Selected text:
The third type of data cross-reference, an offset cross-reference, indicates that the address of a location is being used (rather than the content of the location). The address of global variable ref_it is taken at location in Example 9-1, resulting in the offset cross-reference comment at ref_it in the previous listing (suffix o). Offset cross-references are commonly the result of pointer operations either in code or in data. Array access operations, for example, are typically implemented by adding an offset to the starting address of the array. As a result, the first address in most global arrays can often be recognized by the presence of an offset cross-reference. For this reason, most string data (strings being arrays of characters in C/C++) is the target of offset cross-references.

Unlike read and write cross-references, which can originate only from instruction locations, offset cross-references can originate from either instruction locations or data locations. An example of an offset that can originate from a program’s data section is any table of pointers (such as a vtable) that results in the generation of an offset cross-reference from each location within the table to the location being pointed to by those locations. You can see this if you examine the vtable for class SubClass from Chapter 8, whose disassembly is shown here:

.rdata:00408148 off_408148  dd offset SubClass::vfunc1
(void) ; DATA XREF: SubClass::SubClass(void)+12↑o
.rdata:0040814C          dd offset BaseClass::vfunc2(void)

Work task A:
For each statement, please answer yes or no as to whether it agrees with the text on offset cross-references, and quote the deciding words exactly: (i) An offset cross-reference shows that the content of a location is being used. (ii) Most string data is the target of offset cross-references. (iii) Read and write cross-references can originate from data locations.
Work task B:
List every different name in the text on offset cross-references that has a double colon (::) inside it, in order of first appearance and leaving out parentheses and whatever follows them.

Extracted information:
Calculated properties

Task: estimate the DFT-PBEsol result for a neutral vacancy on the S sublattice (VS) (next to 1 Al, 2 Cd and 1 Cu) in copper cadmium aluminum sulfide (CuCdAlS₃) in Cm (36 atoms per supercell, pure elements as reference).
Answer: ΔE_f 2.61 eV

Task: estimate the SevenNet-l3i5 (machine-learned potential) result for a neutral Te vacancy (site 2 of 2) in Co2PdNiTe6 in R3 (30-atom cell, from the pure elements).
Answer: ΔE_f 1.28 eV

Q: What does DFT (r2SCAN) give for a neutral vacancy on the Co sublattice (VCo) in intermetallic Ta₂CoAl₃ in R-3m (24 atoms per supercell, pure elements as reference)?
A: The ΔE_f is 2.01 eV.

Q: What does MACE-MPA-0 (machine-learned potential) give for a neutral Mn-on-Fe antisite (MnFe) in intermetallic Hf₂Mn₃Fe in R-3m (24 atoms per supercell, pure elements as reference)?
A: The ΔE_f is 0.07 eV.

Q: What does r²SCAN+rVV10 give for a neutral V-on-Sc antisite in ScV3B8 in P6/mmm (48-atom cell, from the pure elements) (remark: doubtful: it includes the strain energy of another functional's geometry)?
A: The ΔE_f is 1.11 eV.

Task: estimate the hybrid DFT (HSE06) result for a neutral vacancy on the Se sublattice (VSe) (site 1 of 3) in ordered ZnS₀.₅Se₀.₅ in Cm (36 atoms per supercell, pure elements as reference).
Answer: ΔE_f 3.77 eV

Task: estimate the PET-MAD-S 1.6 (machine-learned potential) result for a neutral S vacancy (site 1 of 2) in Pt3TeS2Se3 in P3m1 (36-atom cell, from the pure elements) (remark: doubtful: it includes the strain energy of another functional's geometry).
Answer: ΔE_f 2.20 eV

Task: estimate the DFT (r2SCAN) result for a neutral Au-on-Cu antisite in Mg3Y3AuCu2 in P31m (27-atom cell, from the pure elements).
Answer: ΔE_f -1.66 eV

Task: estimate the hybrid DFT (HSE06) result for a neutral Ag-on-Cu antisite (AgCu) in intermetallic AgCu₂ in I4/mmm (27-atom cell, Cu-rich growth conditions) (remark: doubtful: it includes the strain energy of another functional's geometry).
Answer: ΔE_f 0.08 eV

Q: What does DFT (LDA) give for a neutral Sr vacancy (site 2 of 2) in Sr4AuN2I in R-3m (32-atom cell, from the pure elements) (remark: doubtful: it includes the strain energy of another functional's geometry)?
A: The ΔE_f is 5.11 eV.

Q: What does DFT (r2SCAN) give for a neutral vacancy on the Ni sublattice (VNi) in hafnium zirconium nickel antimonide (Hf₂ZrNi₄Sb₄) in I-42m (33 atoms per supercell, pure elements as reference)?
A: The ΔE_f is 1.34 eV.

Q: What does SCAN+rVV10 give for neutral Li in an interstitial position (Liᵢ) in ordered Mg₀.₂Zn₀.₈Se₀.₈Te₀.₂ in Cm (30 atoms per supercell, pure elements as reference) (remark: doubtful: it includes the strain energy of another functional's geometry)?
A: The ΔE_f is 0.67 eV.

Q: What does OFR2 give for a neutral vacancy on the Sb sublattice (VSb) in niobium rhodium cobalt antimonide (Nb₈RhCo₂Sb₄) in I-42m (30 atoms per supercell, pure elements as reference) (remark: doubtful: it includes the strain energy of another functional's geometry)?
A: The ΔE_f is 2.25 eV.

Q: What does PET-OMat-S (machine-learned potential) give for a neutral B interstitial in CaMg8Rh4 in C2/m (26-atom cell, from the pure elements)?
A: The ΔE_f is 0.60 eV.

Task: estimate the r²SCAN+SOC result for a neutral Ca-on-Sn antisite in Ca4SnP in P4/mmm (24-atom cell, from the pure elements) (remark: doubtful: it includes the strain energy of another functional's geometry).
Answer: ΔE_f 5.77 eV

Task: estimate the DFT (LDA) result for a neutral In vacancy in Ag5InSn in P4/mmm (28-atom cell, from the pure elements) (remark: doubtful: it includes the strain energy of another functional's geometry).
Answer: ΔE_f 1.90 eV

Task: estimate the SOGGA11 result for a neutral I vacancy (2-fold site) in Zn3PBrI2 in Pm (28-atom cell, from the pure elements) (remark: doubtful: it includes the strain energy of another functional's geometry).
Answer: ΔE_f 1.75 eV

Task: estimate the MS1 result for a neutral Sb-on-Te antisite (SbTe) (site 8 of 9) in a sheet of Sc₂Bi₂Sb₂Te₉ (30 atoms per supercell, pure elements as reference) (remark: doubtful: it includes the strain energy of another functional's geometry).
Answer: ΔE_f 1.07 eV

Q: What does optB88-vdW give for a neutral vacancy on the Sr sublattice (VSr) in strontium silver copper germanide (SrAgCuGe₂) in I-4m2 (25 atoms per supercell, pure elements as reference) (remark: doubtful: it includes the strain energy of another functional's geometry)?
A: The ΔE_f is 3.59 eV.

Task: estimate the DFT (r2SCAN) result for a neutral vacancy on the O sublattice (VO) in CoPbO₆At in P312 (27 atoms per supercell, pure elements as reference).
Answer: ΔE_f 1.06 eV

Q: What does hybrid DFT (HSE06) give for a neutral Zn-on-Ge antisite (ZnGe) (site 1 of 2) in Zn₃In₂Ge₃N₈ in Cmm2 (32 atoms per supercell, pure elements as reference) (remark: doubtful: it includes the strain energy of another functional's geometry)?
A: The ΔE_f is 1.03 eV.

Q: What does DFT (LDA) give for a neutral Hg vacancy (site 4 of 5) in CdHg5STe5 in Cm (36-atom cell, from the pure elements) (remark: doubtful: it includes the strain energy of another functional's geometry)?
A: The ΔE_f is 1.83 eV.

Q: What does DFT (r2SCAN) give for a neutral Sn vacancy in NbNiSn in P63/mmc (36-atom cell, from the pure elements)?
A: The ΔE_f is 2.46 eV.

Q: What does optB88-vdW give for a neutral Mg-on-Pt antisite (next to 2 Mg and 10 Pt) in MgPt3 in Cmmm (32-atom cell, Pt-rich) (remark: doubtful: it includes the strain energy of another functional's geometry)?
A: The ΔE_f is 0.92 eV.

Response area A:
(i) No: "the address of a location is being used (rather than the content of the location)"
(ii) Yes: "most string data (strings being arrays of characters in C/C++) is the target of offset cross-references"
(iii) No: "read and write cross-references, which can originate only from instruction locations"

Response area B:
- SubClass::vfunc1
- SubClass::SubClass
- BaseClass::vfunc2